Task details:
According to the guest post on gender and writing, to how many people did the writer send the completed first draft of The Camellia Resistance for feedback?

━━━━━ Selected extract ━━━━━

The Gender Thing - Guest Post from Author A.R. Williams


The Gender Thing


When I completed my first draft of The Camellia Resistance, I sent it to three people for feedback: one girl and two guys.

One of the guys is a good friend, a large, no-nonsense kind of guy who believes in big guns and big dogs, and reads a lot of end of the world as we know it kind of books. He was worried about reading the book for a number of reasons.  One, he isn't the kind of person to lie, so agreeing to read a friend's book when you don't know if you'll like it is a big deal.  You may have to tell this person that their writing is wretched and they should give up.  Really, no one wants to do that.   The second issue is that I'm a girl and in this odd little world we live in, girls read books by either an girl or a guy, but guys tend to think twice about reading a book by an girl.

The thing is that this odd little world we live in is populated about equally by guys and girls.  Walking down the street in the real world, both genders are there.  So if you're going to write a book that has even a single toe grounded in reality, the gender perspective should be reasonably balanced.

So when my gun-toting reader got back to me and told me he had started with serious reservations and ended up loving the book, even I sighed in relief.  In the writing process, the way my gender might influence the story wasn't something I thought about.  It was only afterwards, when handing the book over to a guy for feedback did it occur to me that this gender thing might be an issue.

━━━━━ Material provided ━━━━━

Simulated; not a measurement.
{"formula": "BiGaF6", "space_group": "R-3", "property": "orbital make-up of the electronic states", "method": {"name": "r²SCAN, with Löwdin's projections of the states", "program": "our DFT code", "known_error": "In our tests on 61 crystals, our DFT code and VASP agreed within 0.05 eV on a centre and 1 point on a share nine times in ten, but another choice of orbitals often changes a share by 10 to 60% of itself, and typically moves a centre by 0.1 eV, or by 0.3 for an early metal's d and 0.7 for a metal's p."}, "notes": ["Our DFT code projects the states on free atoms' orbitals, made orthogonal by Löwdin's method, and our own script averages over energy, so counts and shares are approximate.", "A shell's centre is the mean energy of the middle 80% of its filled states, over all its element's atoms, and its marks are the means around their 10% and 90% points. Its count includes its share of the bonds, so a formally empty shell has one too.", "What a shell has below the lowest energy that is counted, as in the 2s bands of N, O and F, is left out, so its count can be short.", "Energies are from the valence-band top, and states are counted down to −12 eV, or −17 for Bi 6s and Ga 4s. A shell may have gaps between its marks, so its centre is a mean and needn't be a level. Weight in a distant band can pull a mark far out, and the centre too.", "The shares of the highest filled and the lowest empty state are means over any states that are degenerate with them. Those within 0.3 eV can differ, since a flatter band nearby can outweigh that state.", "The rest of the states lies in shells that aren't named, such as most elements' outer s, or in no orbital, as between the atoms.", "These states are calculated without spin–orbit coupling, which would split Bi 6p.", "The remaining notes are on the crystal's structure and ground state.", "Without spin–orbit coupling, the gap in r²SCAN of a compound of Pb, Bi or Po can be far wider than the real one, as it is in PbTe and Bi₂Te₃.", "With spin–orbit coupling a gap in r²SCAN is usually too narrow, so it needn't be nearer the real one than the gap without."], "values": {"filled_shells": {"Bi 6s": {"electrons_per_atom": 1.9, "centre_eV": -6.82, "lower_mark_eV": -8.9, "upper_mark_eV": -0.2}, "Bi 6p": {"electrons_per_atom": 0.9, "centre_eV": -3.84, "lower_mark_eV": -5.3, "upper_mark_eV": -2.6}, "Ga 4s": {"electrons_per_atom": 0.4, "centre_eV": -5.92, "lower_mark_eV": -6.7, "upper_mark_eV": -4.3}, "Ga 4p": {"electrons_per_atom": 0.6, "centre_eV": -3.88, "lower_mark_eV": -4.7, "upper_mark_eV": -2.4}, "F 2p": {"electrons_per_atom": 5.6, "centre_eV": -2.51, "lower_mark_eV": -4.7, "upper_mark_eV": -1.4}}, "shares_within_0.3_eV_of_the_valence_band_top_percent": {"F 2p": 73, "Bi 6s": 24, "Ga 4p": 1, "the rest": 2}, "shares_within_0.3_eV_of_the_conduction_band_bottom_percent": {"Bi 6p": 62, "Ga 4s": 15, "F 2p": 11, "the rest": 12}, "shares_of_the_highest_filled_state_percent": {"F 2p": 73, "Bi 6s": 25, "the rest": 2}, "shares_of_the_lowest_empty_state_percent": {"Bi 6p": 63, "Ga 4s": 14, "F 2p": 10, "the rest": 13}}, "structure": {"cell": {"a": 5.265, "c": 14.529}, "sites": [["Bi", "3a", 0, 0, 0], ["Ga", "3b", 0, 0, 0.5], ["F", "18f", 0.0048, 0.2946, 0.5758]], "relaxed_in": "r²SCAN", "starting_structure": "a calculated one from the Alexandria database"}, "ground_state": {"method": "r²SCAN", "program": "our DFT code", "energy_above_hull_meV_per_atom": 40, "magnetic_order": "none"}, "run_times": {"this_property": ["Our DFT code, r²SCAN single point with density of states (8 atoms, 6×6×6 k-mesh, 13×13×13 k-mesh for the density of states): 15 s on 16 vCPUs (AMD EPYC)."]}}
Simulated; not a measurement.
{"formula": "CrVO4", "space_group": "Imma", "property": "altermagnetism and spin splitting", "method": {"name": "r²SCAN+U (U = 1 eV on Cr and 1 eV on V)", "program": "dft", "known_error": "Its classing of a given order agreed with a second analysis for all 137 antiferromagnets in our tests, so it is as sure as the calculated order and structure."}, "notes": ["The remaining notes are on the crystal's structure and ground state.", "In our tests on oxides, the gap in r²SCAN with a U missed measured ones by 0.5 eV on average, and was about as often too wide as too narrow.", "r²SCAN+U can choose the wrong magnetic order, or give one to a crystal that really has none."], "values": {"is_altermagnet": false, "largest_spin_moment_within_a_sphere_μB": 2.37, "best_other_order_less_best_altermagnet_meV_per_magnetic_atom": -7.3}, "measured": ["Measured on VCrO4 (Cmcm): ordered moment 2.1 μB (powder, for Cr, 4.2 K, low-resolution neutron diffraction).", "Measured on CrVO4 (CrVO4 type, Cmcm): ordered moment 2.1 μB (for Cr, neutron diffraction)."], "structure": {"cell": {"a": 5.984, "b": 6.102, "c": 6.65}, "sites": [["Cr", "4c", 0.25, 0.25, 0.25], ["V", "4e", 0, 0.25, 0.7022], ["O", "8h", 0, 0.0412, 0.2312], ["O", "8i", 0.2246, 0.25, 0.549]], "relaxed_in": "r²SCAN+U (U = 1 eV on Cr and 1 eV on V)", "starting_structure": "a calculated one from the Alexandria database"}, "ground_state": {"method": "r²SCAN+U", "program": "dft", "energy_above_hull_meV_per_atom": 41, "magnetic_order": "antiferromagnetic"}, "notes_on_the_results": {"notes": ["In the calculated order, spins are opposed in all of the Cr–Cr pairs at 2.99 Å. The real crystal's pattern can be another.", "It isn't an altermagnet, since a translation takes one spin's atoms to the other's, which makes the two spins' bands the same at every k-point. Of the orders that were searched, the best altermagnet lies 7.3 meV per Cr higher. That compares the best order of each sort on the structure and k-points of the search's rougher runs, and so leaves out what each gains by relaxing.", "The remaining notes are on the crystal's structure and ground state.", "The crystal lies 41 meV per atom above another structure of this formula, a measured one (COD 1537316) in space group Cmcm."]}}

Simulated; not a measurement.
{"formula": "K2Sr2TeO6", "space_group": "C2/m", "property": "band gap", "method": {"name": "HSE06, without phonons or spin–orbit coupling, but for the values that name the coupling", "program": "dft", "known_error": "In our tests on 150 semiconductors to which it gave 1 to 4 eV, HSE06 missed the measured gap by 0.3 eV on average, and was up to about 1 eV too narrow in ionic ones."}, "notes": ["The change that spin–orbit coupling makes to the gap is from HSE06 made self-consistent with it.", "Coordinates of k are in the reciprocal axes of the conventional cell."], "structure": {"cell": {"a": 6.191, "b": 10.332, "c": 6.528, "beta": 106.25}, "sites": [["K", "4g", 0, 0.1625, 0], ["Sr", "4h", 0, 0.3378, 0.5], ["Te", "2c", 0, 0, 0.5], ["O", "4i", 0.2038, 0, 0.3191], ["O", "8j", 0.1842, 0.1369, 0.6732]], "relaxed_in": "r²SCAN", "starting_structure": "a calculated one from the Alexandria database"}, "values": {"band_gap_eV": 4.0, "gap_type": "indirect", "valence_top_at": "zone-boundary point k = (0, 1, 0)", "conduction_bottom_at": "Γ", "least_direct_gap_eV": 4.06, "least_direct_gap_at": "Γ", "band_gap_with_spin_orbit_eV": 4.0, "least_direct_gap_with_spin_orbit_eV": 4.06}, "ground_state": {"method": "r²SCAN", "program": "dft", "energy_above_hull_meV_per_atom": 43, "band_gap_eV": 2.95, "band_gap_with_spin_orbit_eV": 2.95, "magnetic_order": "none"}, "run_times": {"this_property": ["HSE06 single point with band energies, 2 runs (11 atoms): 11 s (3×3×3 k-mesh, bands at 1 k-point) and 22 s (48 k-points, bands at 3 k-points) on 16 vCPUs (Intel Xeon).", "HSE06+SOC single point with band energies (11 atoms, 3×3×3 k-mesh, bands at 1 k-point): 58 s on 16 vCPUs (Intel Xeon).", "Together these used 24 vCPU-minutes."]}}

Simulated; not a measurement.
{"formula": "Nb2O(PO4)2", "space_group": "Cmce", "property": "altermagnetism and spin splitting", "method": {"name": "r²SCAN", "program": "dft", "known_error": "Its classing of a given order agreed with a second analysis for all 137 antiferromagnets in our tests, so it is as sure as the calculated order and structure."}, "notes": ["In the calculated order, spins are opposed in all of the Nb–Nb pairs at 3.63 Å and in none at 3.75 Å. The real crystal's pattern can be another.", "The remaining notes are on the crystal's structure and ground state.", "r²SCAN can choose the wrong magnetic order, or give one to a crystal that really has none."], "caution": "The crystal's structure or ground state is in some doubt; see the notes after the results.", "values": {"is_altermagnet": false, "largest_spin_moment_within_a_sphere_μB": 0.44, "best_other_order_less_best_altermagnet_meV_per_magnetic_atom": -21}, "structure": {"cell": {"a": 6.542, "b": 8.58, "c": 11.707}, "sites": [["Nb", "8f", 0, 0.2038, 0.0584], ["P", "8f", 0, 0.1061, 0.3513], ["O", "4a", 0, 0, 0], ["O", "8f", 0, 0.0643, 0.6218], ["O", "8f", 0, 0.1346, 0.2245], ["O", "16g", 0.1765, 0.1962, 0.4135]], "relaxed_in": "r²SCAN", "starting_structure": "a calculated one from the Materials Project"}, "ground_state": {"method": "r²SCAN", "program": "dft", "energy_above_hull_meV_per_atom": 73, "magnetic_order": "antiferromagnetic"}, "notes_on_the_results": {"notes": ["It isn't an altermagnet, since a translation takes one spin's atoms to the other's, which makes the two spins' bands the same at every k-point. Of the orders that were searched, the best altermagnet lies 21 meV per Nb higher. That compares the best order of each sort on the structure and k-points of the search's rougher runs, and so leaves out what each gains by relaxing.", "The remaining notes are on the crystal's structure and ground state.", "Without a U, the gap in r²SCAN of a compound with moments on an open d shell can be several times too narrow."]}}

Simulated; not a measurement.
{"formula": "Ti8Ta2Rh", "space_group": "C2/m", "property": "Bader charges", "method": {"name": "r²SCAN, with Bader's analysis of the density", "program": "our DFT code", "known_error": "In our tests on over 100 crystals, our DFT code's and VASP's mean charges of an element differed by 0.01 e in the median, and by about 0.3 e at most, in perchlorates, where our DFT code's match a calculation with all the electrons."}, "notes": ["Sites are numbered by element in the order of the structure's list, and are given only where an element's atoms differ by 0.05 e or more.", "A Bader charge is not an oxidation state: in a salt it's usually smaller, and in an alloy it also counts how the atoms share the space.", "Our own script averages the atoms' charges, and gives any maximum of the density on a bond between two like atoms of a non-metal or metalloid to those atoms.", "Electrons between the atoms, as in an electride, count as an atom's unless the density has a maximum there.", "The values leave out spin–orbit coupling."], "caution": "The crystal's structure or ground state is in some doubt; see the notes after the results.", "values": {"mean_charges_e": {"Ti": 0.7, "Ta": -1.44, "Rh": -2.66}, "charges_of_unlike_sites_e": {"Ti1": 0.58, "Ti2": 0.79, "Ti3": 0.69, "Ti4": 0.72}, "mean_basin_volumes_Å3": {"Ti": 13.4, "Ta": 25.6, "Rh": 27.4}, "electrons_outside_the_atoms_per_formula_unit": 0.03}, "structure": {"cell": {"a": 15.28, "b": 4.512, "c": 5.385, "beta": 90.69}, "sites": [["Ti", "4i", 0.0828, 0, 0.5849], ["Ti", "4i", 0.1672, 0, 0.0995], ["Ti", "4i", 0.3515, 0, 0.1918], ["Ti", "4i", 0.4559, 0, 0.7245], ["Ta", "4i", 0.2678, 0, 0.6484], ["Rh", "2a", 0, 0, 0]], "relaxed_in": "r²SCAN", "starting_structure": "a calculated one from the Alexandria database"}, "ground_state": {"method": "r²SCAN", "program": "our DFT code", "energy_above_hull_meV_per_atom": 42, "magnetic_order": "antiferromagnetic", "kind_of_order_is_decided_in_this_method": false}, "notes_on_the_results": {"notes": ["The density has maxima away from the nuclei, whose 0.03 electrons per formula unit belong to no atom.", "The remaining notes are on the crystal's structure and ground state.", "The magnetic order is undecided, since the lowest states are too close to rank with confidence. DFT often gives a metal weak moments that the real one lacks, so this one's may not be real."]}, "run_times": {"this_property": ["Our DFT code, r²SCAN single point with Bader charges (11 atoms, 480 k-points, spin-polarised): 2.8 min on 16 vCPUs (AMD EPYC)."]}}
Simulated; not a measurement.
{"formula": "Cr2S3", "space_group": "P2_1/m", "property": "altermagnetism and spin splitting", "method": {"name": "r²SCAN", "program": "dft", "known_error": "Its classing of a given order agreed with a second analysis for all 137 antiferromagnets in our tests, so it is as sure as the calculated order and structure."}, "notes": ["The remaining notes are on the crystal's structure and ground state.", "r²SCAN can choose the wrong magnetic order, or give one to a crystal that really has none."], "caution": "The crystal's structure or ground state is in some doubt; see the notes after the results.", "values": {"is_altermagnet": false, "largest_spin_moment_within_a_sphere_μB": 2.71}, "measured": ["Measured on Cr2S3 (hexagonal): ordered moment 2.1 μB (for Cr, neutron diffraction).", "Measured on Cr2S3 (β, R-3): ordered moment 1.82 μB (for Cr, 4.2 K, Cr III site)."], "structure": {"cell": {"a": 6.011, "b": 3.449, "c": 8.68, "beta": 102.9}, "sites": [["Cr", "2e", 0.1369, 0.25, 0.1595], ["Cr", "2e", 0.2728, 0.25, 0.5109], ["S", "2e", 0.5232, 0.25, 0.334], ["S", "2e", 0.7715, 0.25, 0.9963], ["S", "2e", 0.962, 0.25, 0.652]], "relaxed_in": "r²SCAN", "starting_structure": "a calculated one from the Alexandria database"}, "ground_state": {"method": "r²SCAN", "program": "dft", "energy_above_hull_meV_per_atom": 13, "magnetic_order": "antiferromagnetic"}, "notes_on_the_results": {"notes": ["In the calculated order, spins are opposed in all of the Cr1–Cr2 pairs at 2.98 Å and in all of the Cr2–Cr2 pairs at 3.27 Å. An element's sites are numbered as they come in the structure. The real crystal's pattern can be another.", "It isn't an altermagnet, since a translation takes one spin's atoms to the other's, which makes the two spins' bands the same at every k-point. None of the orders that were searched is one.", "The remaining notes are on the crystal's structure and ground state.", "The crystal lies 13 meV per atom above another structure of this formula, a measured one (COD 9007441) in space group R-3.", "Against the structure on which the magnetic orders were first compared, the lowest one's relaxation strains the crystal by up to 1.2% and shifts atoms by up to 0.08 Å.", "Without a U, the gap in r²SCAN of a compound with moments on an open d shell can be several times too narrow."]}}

━━━━━

Solution to the exercise:
Three people: one girl and two guys.